The present church is of stone; the first upon the premises; and perhaps the oldest building in these parts.
As the country does not produce stone of a lasting texture, and as the rough blasts of 900 years, had made inroads upon the fabric, it was thought necessary, in 1690, to case both church and steeple with brick, except the spire, which is an elegant one. The bricks and the workmanship are excellent.
Though the fabric is not void of beauty, yet being closely surrounded with houses, which destroy the medium of view, that beauty is totally hid.
The steeple has, within memory, been three times injured by lightning. Forty feet of the spire, in a decayed state, was taken down and rebuilt in 1781, with stone from Attleborough, near Nuneaton; and strengthened by a spindle of iron, running up its centre 105 feet long, secured to the side walls every ten feet, by braces—the expence, 165_l_. 16s.
Inclosed is a ring of twelve musical bells, and though I am not master of the bob major and tripple-grandfire, yet am well informed, the ringers are masters of the bell-rope: but to excel in Birmingham is not new.
The seats in the church would disgrace a meaner parish than that of Birmingham; one should be tempted to think, they are the first ever erected upon the spot, without taste or order: the timber is become hard with age, and to the honour of the inhabitants, bright with use. Each sitting is a private freehold, and is farther disgraced, like the coffin of a pauper, with the paltry initials of the owner’s name. These divine abodes are secured with the coarse padlocks of a field gate.
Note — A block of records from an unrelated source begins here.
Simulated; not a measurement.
{"formula": "NH4BAsO4F", "space_group": "Cc", "property": "electric field gradients and quadrupole couplings", "method": {"name": "r²SCAN+rVV10", "program": "dft", "known_error": "In our tests on 74 crystals, 83 quadrupole couplings of various elements lay typically 10% from the measured ones, and within 25% four times in five, though small ones can be far off."}, "notes": ["The gradients are for atoms at rest. Vzz is the tensor's principal value of largest size. A coupling is the size of eQVzz/h, for the isotope's tabulated quadrupole moment Q (Stone, IAEA, INDC(NDS)-0833, 2021). A site's number counts its element's sites in the structure's order.", "Our tests had no ²H, and no ¹⁴N in a molecule. Where water or a CH₃, NH₃ or NH₄ group turns, a measured coupling is an average, and can be far smaller.", "The remaining notes are on the crystal's structure and ground state.", "The gap in r²SCAN+rVV10 is typically 20 to 30% too narrow, by our tests."], "caution": "Some of these results are doubtful; see the notes after them.", "values": {"sites": {"N": {"Vzz_1e21_V_per_m2": 0.49, "asymmetry": 0.96, "isotope": "14N", "quadrupole_coupling_size_MHz": 0.242, "highest_NQR_line_MHz": 0.24}, "H1": {"Vzz_1e21_V_per_m2": 3.25, "asymmetry": 0.02, "isotope": "2H", "quadrupole_coupling_size_MHz": 0.225, "highest_NQR_line_MHz": 0.169}, "H2": {"Vzz_1e21_V_per_m2": 2.67, "asymmetry": 0.0, "isotope": "2H", "quadrupole_coupling_size_MHz": 0.185, "highest_NQR_line_MHz": 0.139}, "H3": {"Vzz_1e21_V_per_m2": 2.92, "asymmetry": 0.02, "isotope": "2H", "quadrupole_coupling_size_MHz": 0.202, "highest_NQR_line_MHz": 0.152}, "H4": {"Vzz_1e21_V_per_m2": 2.67, "asymmetry": 0.01, "isotope": "2H", "quadrupole_coupling_size_MHz": 0.185, "highest_NQR_line_MHz": 0.139}, "B": {"Vzz_1e21_V_per_m2": 0.076, "asymmetry": 0.97, "isotope": "11B", "quadrupole_coupling_size_MHz": 0.075, "highest_NQR_line_MHz": 0.043}, "As": {"Vzz_1e21_V_per_m2": -9.12, "asymmetry": 0.19, "Vzz_axis": "towards a neighbouring O", "isotope": "75As", "quadrupole_coupling_size_MHz": 68.6, "highest_NQR_line_MHz": 34.5}, "O1": {"Vzz_1e21_V_per_m2": 13.5, "asymmetry": 0.5, "isotope": "17O", "quadrupole_coupling_size_MHz": 8.36, "highest_NQR_line_MHz": 2.4}, "O2": {"Vzz_1e21_V_per_m2": 13.5, "asymmetry": 0.55, "isotope": "17O", "quadrupole_coupling_size_MHz": 8.37, "highest_NQR_line_MHz": 2.39}, "O3": {"Vzz_1e21_V_per_m2": 13.9, "asymmetry": 0.43, "isotope": "17O", "quadrupole_coupling_size_MHz": 8.62, "highest_NQR_line_MHz": 2.5}, "O4": {"Vzz_1e21_V_per_m2": 14.3, "asymmetry": 0.12, "isotope": "17O", "quadrupole_coupling_size_MHz": 8.88, "highest_NQR_line_MHz": 2.66}, "F": {"Vzz_1e21_V_per_m2": 14.6, "asymmetry": 0.06}}}, "structure": {"cell": {"a": 4.404, "b": 8.079, "c": 12.468, "beta": 90.15}, "sites": [["N", "4a", 0, 0.1487, 0], ["H", "4a", 0.0365, 0.1545, 0.0807], ["H", "4a", 0.1773, 0.0856, -0.0357], ["H", "4a", 0.302, 0.4137, 0.4836], ["H", "4a", 0.487, 0.2334, 0.468], ["B", "4a", 0.1101, 0.16, 0.6948], ["As", "4a", 0.103, 0.4826, 0.7777], ["O", "4a", 0.2764, 0.3104, 0.7271], ["O", "4a", 0.3341, 0.0264, 0.6831], ["O", "4a", 0.3821, 0.3714, 0.2774], ["O", "4a", 0.4837, 0.0305, 0.4025], ["F", "4a", 0.4752, 0.3223, 0.0936]], "relaxed_in": "r²SCAN+rVV10", "starting_structure": "a measured one from the Crystallography Open Database"}, "ground_state": {"method": "r²SCAN+rVV10", "program": "dft", "energy_above_hull_meV_per_atom": 19, "magnetic_order": "none"}, "notes_on_the_results": {"notes": ["By Löwdin's projections, As's p orbital along the axis of Vzz holds 0.65 electrons, and the two across it 0.65 each on average. These counts move charge from anions to cations, so they compare only between sites with like neighbours, and to about 0.03 electron. In our tests an imbalance of under 0.2 electron followed the gradient poorly.", "Where the asymmetry is near 1, Vzz's sign and axis say little."]}, "run_times": {"this_property": ["r²SCAN+rVV10 single point with electric field gradients (24 atoms, 192 k-points): 13 s on 16 vCPUs (AMD EPYC).", "r²SCAN+rVV10 single point (24 atoms, 192 k-points): 22 s on 16 vCPUs (AMD EPYC).", "Together these used 9.3 vCPU-minutes."]}}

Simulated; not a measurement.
{"formula": "V2Te2O9", "space_group": "Fdd2", "property": "relaxed structure and formation energy", "method": {"name": "r²SCAN", "program": "dft", "known_error": "On oxides and halides in our tests, it missed measured formation enthalpies by 0.07 eV per atom and volumes by 1% on average. Its competing phases and elements may have used any of our builds. Put on one zero, their energies agreed within 0.13 meV per atom in nine of ten, but about one magnetic run in fifty ended in another state."}, "notes": ["The values with spin–orbit coupling rest on a further run, with no atom moved. All the others leave it out.", "The hull is built from a list of measured and predicted phases of these elements, in the same method. Most of those were relaxed by a learned potential and then loosely by DFT, which in a few left the potential's cell as it was.", "In our tests the cohesive energies of 22 transition metals missed by 0.4 eV per atom on average, and a compound carries its elements' errors in proportion.", "A label such as O1 counts that element's sites, in the structure's order.", "The formation energy is relative to bcc V, trigonal Te and O₂ molecules.", "In our tests on thirteen oxides of pentavalent V, the gap in r²SCAN was from 13% narrower than the measured one to 30% wider, and more often wider."], "caution": "Some of these results are doubtful; see the notes after them.", "structure": {"cell": {"a": 6.82, "b": 28.246, "c": 7.191}, "sites": [["V", "16b", 0.0518, 0.1594, 0], ["Te", "16b", 0.0668, 0.2024, 0.4535], ["O", "8a", 0, 0, 0.1203], ["O", "16b", 0.0036, 0.0961, 0.2053], ["O", "16b", 0.0221, 0.3055, 0.7089], ["O", "16b", 0.035, 0.108, 0.8248], ["O", "16b", 0.1053, 0.2022, 0.8634]], "relaxed_in": "r²SCAN", "before_relaxation": {"source": "a measured one from the Crystallography Open Database", "space_group": "Fdd2", "cell": {"a": 6.794, "b": 28.01, "c": 7.218}, "sites": [["V", "16b", 0.0515, 0.1592, 0], ["Te", "16b", 0.0665, 0.2026, 0.4469], ["O", "8a", 0, 0, 0.1132], ["O", "16b", 0.0002, 0.0966, 0.2024], ["O", "16b", 0.0289, 0.304, 0.7093], ["O", "16b", 0.039, 0.1076, 0.8199], ["O", "16b", 0.1087, 0.2031, 0.8611]]}}, "values": {"formation_energy_eV_per_atom": -1.824, "energy_above_hull_meV_per_atom": 0, "cohesive_energy_eV_per_atom": 4.86, "band_gap_eV": 2.53, "gap_is_direct": true, "least_direct_gap_eV": 2.53, "density_g_per_cm3": 4.8, "volume_Å3_per_atom": 13.32, "magnetic_order": "none", "formation_energy_with_spin_orbit_eV_per_atom": -1.815, "band_gap_with_spin_orbit_eV": 2.53, "least_direct_gap_with_spin_orbit_eV": 2.53, "dimensions_of_bonding": 3, "is_polar": true, "nearest_neighbours_Å": {"V–O": 1.6, "Te–O": 1.87}, "neighbours": {"V": "6 O (5 at 1.60 to 2.06 and 1 at 2.34 Å) [VO₆ octahedron, uneven bonds, angles 74 to 101°]", "Te": "3 O (2 at 1.87 and 1 at 1.93 Å) [TeO₃ trigonal pyramid]", "O1": "2 Te at 1.93 Å (144° apart)", "O2": "1 Te at 1.87 Å and 2 V at 2.06 and 2.34 Å", "O3": "1 V at 1.87 Å and 1 Te at 1.87 Å (V–O–Te 137°)", "O4": "2 V at 1.75 and 1.93 Å (118° apart)", "O5": "1 V at 1.60 Å"}, "shortest_distances_of_other_pairs_Å": {"V–V": 3.15}, "lowest_mixture_of_other_formulas": [{"formula": "V2O5", "space_group": "P4/n", "share_of_atoms": 0.538, "formation_energy_eV_per_atom": -2.478, "structure_is_from": "our own calculations"}, {"formula": "TeO2", "space_group": "P4_32_12", "share_of_atoms": 0.462, "formation_energy_eV_per_atom": -1.056, "structure_is_from": "the Materials Project"}], "energy_above_that_mixture_meV_per_atom": -2}, "measured": ["Measured at an unlisted temperature: a = 6.794 Å, b = 28.010 Å and c = 7.218 Å (Crystal Structure Communications 2, 237, 1973; COD 1525851). The relaxed volume is 0.8% larger. In the measured cell, the relaxed fractional coordinates put every atom within 0.07 Å of its measured place.", "The measured optical gap is about 2 eV, from the cutoff near 620 nm, at an unstated temperature, by optical transmission, on a single crystal, taken here to be of the form with space group Fdd2 (Zhang et al., Crystal Research and Technology, 2012).", "Measured: band gap 2.0 eV (single crystal, absorption edge).", "Measured: optical gap 2.0 eV (roughly, from the cutoff near 620 nm, at an unstated temperature, by optical transmission, on a single crystal).", "Measured: volume 13.21 Å³/atom (diffraction)."], "notes_on_the_results": {"notes": ["DFT reaches this structure both by itself and after a learned potential has taken the relaxation's first steps. No distortion of lower symmetry was looked for, except any that an order of spins or orbitals brings, so the crystal may be unstable against one.", "Through its 6 O, V shares edges with 2 V, and corners with 3 Te. Through its 3 O, Te shares corners with 3 V and 1 Te (Te–O–Te 144°).", "The V₂O₅ in the mixture lies 12 meV per atom below a measured form, which is in space group Pmmn (COD 2020756).", "Another structure of this formula, a measured one (COD 1532828) in space group P2_1/c, lies 2 meV per atom below the crystal, which counts as a tie, and has nearly the same volume.", "The relaxed crystal is itself among the listed phases, one from the Materials Project, and the Materials Project or the COD lists a sample in its space group.", "No moments survive from a start with parallel spins.", "The band gap is direct, at the zone-boundary point k = (0.5, 0.5, 0.5). Here k is in the reciprocal axes of the conventional cell."]}, "run_times": {"relaxation_and_ground_state": ["The learned potential PET-OMat, first guess at the structure, which DFT may not use (26 atoms): 13 s on 4 vCPUs (AMD EPYC).", "r²SCAN single point, 3 runs (26 atoms, 25 k-points): from 19 s to 38 s (spin-polarised) on 4 vCPUs (AMD EPYC), summing to 95 s.", "r²SCAN single point (26 atoms, 128 k-points): 19 s on 16 vCPUs (AMD EPYC).", "r²SCAN relaxation, 2 runs (26 atoms, 25 k-points): 18 s (8 steps) and 21 s (11 steps) on 16 vCPUs (AMD EPYC).", "r²SCAN single point with band energies, 2 runs (26 atoms, 25 k-points): 14 s (bands at 21 k-points) and 20 s (bands at 44 k-points) on 16 vCPUs (AMD EPYC).", "r²SCAN+SOC single point with band energies (26 atoms, 25 k-points, bands at 10 k-points): 30 s on 16 vCPUs (AMD EPYC).", "Together these used 40 vCPU-minutes."]}}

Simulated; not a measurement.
{"formula": "Ba2TiS4", "space_group": "P2_1/m", "property": "Seebeck coefficient against doping and temperature", "of": {"carriers": "holes"}, "method": {"name": "Boltzmann equation at a constant relaxation time, on r²SCAN's bands with spin–orbit coupling and without rVV10", "program": "The DFT code and BoltzTraP2 26.3.1", "known_error": "In our only tests with gaps over 1 eV in r²SCAN, on three oxides and TiCoSb, whose gaps reach 2.2 eV, it fell short of all 14 measured coefficients, typically by a third."}, "notes": ["BoltzTraP2 interpolated the bands from 269 k-points that symmetry leaves distinct, and misses further points near the edges by about 1 meV.", "Each mass is that of one parabolic band with as many holes and the same conductivity or Seebeck coefficient.", "While one sign of carrier conducts, the coefficient depends on how the relaxation time changes with energy, and not on its length. The second set of values has scattering in proportion to the density of states, which in doped crystals missed measurements by more, nearly always falling short, and sometimes had the wrong sign.", "The highest power factor is sought among the dopings of 10¹⁷ to 10²¹ per cm³ that give the coefficient the carriers' own sign, and leave the Fermi level within 0.5 eV of the gap.", "Doping only moves the Fermi level in the static crystal's bands, which is crude at 10²¹ per cm³. Phonon drag and polarons are left out, and whether the crystal can be so doped or so heated isn't calculated.", "The remaining notes are on the crystal's structure and ground state.", "The gap in r²SCAN+rVV10 is typically 20 to 30% too narrow, by our tests."], "caution": "Some of these results are doubtful; see the notes after them.", "values": {"net_doping_per_cm3": [1e+18, 1e+19, 1e+20, 1e+21], "seebeck_coefficient_microvolt_per_K": {"300 K": [644, 446, 252, 78], "600 K": [713, 515, 317, 123], "900 K": [750, 552, 354, 158]}, "seebeck_coefficient_with_scattering_by_density_of_states_microvolt_per_K": {"300 K": [596, 399, 210, 61], "600 K": [677, 479, 282, 91], "900 K": [715, 516, 318, 120]}, "seebeck_coefficient_by_axis_microvolt_per_K": {"best conducting": {"300 K": [647, 449, 254, 78], "600 K": [713, 515, 317, 122], "900 K": [749, 550, 352, 156]}, "second": {"300 K": [636, 438, 246, 76], "600 K": [710, 511, 314, 121], "900 K": [749, 550, 352, 157]}, "third": {"300 K": [624, 427, 235, 76], "600 K": [722, 524, 328, 153], "900 K": [789, 591, 394, 211]}}, "conductivity_over_relaxation_time_1e18_per_ohm_m_s": {"300 K": [0.017, 0.17, 1.7, 15], "600 K": [0.015, 0.15, 1.4, 12], "900 K": [0.011, 0.11, 1.1, 9.6]}, "conductivity_over_relaxation_time_by_axis_1e18_per_ohm_m_s": {"best conducting": {"300 K": [0.042, 0.41, 4.1, 37], "600 K": [0.035, 0.35, 3.5, 30], "900 K": [0.027, 0.27, 2.7, 23]}, "second": {"300 K": [0.0085, 0.084, 0.82, 7.1], "600 K": [0.0068, 0.068, 0.67, 5.7], "900 K": [0.0052, 0.052, 0.51, 4.4]}, "third": {"300 K": [0.0021, 0.021, 0.2, 1.6], "600 K": [0.0017, 0.017, 0.16, 1.4], "900 K": [0.0014, 0.014, 0.14, 1.3]}}, "fermi_level_below_the_valence_band_top_eV": {"300 K": [-0.13, -0.07, -0.01, 0.1], "600 K": [-0.32, -0.2, -0.08, 0.08], "900 K": [-0.53, -0.35, -0.17, 0.03]}, "conductivity_mass_in_electron_masses": {"300 K": [1.6, 1.6, 1.7, 1.8], "600 K": [1.9, 1.9, 2.0, 2.3], "900 K": [2.5, 2.5, 2.5, 2.9]}, "seebeck_mass_in_electron_masses": {"300 K": [3.2, 3.2, 3.2, 2.7], "600 K": [2.7, 2.7, 2.7, 2.3], "900 K": [2.4, 2.4, 2.4, 2.2]}, "highest_power_factor_over_relaxation_time_1e10_W_per_m_K2_s": {"300 K": 14, "600 K": 22, "900 K": 25}, "doping_at_that_power_factor_per_cm3": {"300 K": 3e+20, "600 K": 5e+20, "900 K": 7e+20}, "seebeck_coefficient_at_that_power_factor_microvolt_per_K": {"300 K": 156, "600 K": 184, "900 K": 190}, "gap_of_these_bands_eV": 2.65}, "structure": {"cell": {"a": 6.809, "b": 6.763, "c": 8.972, "beta": 109.54}, "sites": [["Ba", "2e", 0.2054, 0.25, 0.0388], ["Ba", "2e", 0.299, 0.25, 0.5794], ["Ti", "2e", 0.791, 0.25, 0.2116], ["S", "2e", 0.5777, 0.25, 0.3582], ["S", "2e", 0.63, 0.25, 0.9462], ["S", "4f", -0.0097, 0.0059, 0.7241]], "relaxed_in": "r²SCAN+rVV10", "starting_structure": "a calculated one from the Alexandria database"}, "ground_state": {"method": "r²SCAN+rVV10", "program": "dft", "energy_above_hull_meV_per_atom": 0, "magnetic_order": "none"}, "notes_on_the_results": {"notes": ["The bands have a gap of 2.65 eV, against a gap of 2.65 eV without spin–orbit coupling.", "Within 0.3 eV of their top, the valence bands have maxima at the zone-boundary point k = (0.5, 0, 0) (one valley). Here k is in the reciprocal axes of the conventional cell. Valleys with a barrier of under 15 meV between them count as one.", "The values without an axis are for grains of all orientations side by side. In so low a symmetry the axes are the conductivity's principal ones, which are found anew at each doping and temperature. It can conduct under 5% as well along the third as it does at best, so the coefficient there is of little use."]}, "run_times": {"this_property": ["r²SCAN single point, 2 runs (14 atoms): 12 s (24 k-points) and 25 s (96 k-points) on 4 vCPUs (AMD EPYC).", "r²SCAN single point with band energies, 3 runs (14 atoms, 24 k-points): from 9 s (bands at 50 k-points) to 17 s (bands at 86 k-points) on 16 vCPUs (AMD EPYC), summing to 36 s.", "r²SCAN single point with band energies (14 atoms, 24 k-points, bands at 10 k-points): 15 s on 4 vCPUs (AMD EPYC).", "r²SCAN+SOC single point with band energies, 3 runs (14 atoms, 24 k-points): from 33 s (bands at 35 k-points) to 95 s (bands at 147 k-points) on 16 vCPUs, summing to 2.8 min.", "BoltzTraP2, band interpolation and Boltzmann transport (14 atoms, 20 bands, 269 irreducible k-points): 5 s on 4 vCPUs (Intel Xeon).", "BoltzTraP2, band interpolation and search for valleys (14 atoms, 20 bands, 269 irreducible k-points): 2 s on 4 vCPUs (Intel Xeon).", "Together these used 58 vCPU-minutes."]}}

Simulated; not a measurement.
{"formula": "CH6GeI3N3", "space_group": "P2_1/c", "property": "refractive index and optical absorption", "method": {"name": "r²SCAN+rVV10 by independent particles, moved to HSE06's gap, without excitons, local fields, phonons or spin–orbit coupling", "program": "dft", "known_error": "In our tests on 54 crystals with direct gaps over 1.2 eV, it missed the refractive index measured below the gap by 3% on average, while Abbe numbers were about a quarter too high, and absorption near the edge was often only half the measured."}, "notes": ["Local fields would lower the index and the absorption most for light polarised perpendicular to its chains. If p, d or f levels of I form a band edge, spin–orbit coupling mixes them, which can brighten a weak or forbidden transition, though not one that parity forbids.", "The onsets share the error of HSE06's gap. In our tests on 150 semiconductors to which it gave 1 to 4 eV, HSE06 missed the measured gap by 0.3 eV on average, and was up to about 1 eV too narrow in ionic ones.", "If this is a halide perovskite, its gap with the coupling is far too narrow: in our tests by 0.5 eV with germanium, and in static cubic cells by 1.1 to 2.1 with tin and 1.5 with lead.", "The remaining notes are on the crystal's structure and ground state.", "The gap in r²SCAN+rVV10 is typically 20 to 30% too narrow, by our tests."], "caution": "Some of these results are doubtful; see the notes after them.", "structure": {"cell": {"a": 9.112, "b": 7.24, "c": 17.824, "beta": 120.64}, "sites": [["Ge", "4e", 0.0302, 0.0979, 0.2605], ["C", "4e", 0.3233, 0.6911, 0.5811], ["N", "4e", 0.1692, 0.6692, 0.5707], ["N", "4e", 0.3415, 0.7169, 0.0218], ["N", "4e", 0.4586, 0.6188, 0.6503], ["H", "4e", 0.0667, 0.7298, 0.5201], ["H", "4e", 0.1564, 0.6189, 0.6199], ["H", "4e", 0.2373, 0.6801, 0.9648], ["H", "4e", 0.4483, 0.5683, 0.7002], ["H", "4e", 0.4554, 0.7171, 0.025], ["H", "4e", 0.4233, 0.1382, 0.8402], ["I", "4e", 0.1191, 0.158, 0.6549], ["I", "4e", 0.2028, 0.1785, 0.9097], ["I", "4e", 0.3115, 0.638, 0.8109]], "relaxed_in": "r²SCAN+rVV10", "starting_structure": "a measured one from the Crystallography Open Database"}, "values": {"refractive_index_at_long_wavelengths": 2.12, "electronic_permittivity": 4.48, "refractive_index_at_589_nm": 2.24, "refractive_index_at_589_nm_by_polarisation": {"at 50° from c": 2.21, "at 20° from a": 2.25, "along b": 2.26}, "birefringence_at_long_wavelengths": 0.029, "birefringence_at_589_nm": 0.043, "abbe_number": 12, "onset_of_direct_absorption_at_1_per_μm_eV": 3.53, "onset_above_band_gap_eV": 0.28, "onset_of_direct_absorption_at_10_per_μm_eV": 3.87, "direct_absorption_at_589_nm_per_μm": 0, "efficiency_of_an_ideal_solar_cell_0.5_μm_thick_by_direct_absorption_percent": 1.1}, "ground_state": {"method": "r²SCAN+rVV10", "program": "dft", "energy_above_hull_meV_per_atom": 30, "magnetic_order": "none"}, "notes_on_the_results": {"notes": ["Every transition is moved up by 0.42 eV, which makes the least direct gap 3.30 eV, as in HSE06. The band gap in HSE06 is 3.24 eV, and without phonons nothing is absorbed between the two.", "The transition across r²SCAN+rVV10's least direct gap, at Γ, is forbidden or nearly so: its Kane energy 2|p|²/m is under 0.01 eV. The first transition at that point whose mean Kane energy is 1 eV or more lies 0.69 eV higher.", "The polarisations' onsets lie close together: their spread, from where one reaches 1 per μm to where all do, is 0.05 eV.", "Up to 10 eV, the mean ε₂, smoothed by 0.1 eV, has peaks of 7.2 at 4.3 eV, 9.5 at 5.1 eV and 5.1 at 7.4 eV.", "Spin–orbit coupling, which is left out, narrows the least direct gap by 0.12 eV, and may move the onsets by as much."]}, "run_times": {"this_property": ["HSE06 single point with band energies (56 atoms, 4 k-points, bands at 7 k-points): 1.9 min on 32 vCPUs (Intel Xeon).", "r²SCAN+rVV10 single point with independent-particle optics (56 atoms, 18 k-points, 379 bands, k·p interpolation between the k-points): 44 s on 16 vCPUs (AMD EPYC).", "r²SCAN+rVV10 single point with independent-particle optics (56 atoms, 18 k-points, 1 k-point for the optics, 96 empty bands): 28 s on 16 vCPUs (AMD EPYC).", "Together these used 79 vCPU-minutes."]}}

By an attentive survey of the seats, we plainly discover the increasing population of Birmingham. When the church was erected, there was doubtless sufficient room for the inhabitants, and it was probably the only place for public worship during 800 years: as the town increased, gallery after gallery was erected, ’till no conveniency was found for more. Invention was afterwards exerted to augment the number of sittings; every recess capable only of admitting the body of an infant, was converted into a seat, which indicates, the continual increase of people, and, that a spirit of devotion was prevalent among them.
The floor of the church is greatly injured by internment, as is also the light, by the near approach of the buildings, notwithstanding, in 1733, the middle roof of the chancel was taken off, and the side walls raised about nine feet, to admit a double range of windows.
Dugdale, who wrote in 1640, gives us twenty-two drawings of the arms, in the windows, of those gentry who had connection with Birmingham.